Miss USA 2017 Kara McCullough winning answer: See what Miss District of Columbia said [VIDEO]
Miss USA 2017 is Miss District of Columbia Kara McCullough, who will now go on to compete in the Miss Universe pageant. McCullough is the second beauty queen from the District of Columbia to win back-to-back Miss USA titles.
In 2016, District of Columbia resident Deshauna Barber took the crown home. Barber crowned McCullough in a star-studded ceremony on Sunday night at the Mandalay Bay Convention Center on the Las Vegas Strip.
The reigning beauty queen was asked if she thinks that affordable health care for all American citizens is a right or a privilege."I'm definitely going to say it's a privilege," McCullough said. "As a government employee, I am granted health care and I see firsthand that for one to have health care you need to have jobs so therefore we need to cultivate this environment that we're given the opportunity to have healthcare as well as jobs to all the American citizens worldwide."
Many viewers on Twitter, however, believed that McCullough's answer was not great. According to the critics, she should have said that healthcare is a right of every citizen in America. The Twitterverse also believed that first runner-up Chhavi Verg, Miss New Jersey USA, should have won the crown.

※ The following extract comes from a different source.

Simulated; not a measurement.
{"formula": "Sc8Fe2Pd", "space_group": "C2/m", "property": "Bader charges", "method": {"name": "r²SCAN, with Bader's analysis of the density", "program": "our DFT code", "known_error": "In our tests on over 100 crystals, our DFT code's and VASP's mean charges of an element differed by 0.01 e in the median, and by about 0.3 e at most, in perchlorates, where our DFT code's match a calculation with all the electrons."}, "notes": ["Sites are numbered by element in the order of the structure's list, and are given only where an element's atoms differ by 0.05 e or more.", "A Bader charge is not an oxidation state: in a salt it's usually smaller, and in an alloy it also counts how the atoms share the space.", "Our own script averages the atoms' charges, and gives any maximum of the density on a bond between two like atoms of a non-metal or metalloid to those atoms.", "Electrons between the atoms, as in an electride, count as an atom's unless the density has a maximum there.", "The remaining notes are on the crystal's structure and ground state.", "r²SCAN puts the magnetic metals Cr, Fe and Co too low in energy beside many of their compounds, so one that has been made can seem unstable, most of all where that element is among its competing phases.", "r²SCAN can give a metal moments that are too large, or that the real one lacks, and can choose the wrong order."], "values": {"mean_charges_e": {"Sc": 1.13, "Fe": -3.07, "Pd": -2.92}, "charges_of_unlike_sites_e": {"Sc1": 1.2, "Sc2": 1.19, "Sc3": 1.07}, "mean_basin_volumes_Å3": {"Sc": 15.1, "Fe": 34.9, "Pd": 39.4}}, "structure": {"cell": {"a": 7.975, "b": 11.817, "c": 5.104, "beta": 107.2}, "sites": [["Sc", "4g", 0, 0.2227, 0], ["Sc", "4i", 0.3734, 0, 0.1945], ["Sc", "8j", 0.2025, 0.1308, 0.5981], ["Fe", "4h", 0, 0.312, 0.5], ["Pd", "2a", 0, 0, 0]], "relaxed_in": "r²SCAN", "starting_structure": "a calculated one from the Alexandria database"}, "ground_state": {"method": "r²SCAN", "program": "our DFT code", "energy_above_hull_meV_per_atom": 156, "magnetic_order": "antiferromagnetic"}, "run_times": {"this_property": ["Our DFT code, r²SCAN single point with Bader charges (22 atoms, 300 k-points, spin-polarised): 2.8 min on 16 vCPUs (Intel Xeon)."]}}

The second runner-up of the night was Miss Minnesota Meridith Gould, who is studying apparel retail merchandising at the University of Minnesota. McCullough and two other finalists were also asked later to explain the term feminist and if they consider themselves one. McCullough's answer took the cake here too.
She said that she would like to consider herself an “equalist” and she prefers “equalism” to feminism. "I don't want to call myself a feminist," she said. "Women, we are just as equal as men, especially in the workplace." McCullough majored in chemistry at South Carolina State University and now works as a scientist at the Nuclear Regulatory Commission.
Verg also impressed the judges with her answer on feminism. "Feminism is striving for equality and I do consider myself a feminist. I think it's a misconception when people believe that feminism is women being better than men. But it's really not. It's a fight for equality,” she said, adding that if people want a stable society, equality between men and women is of utmost importance. The 21-year-old is studying marketing and Spanish at Rutgers University. She will go to compete at the Miss World contest. She became the second Indian-American Miss New Jersey USA.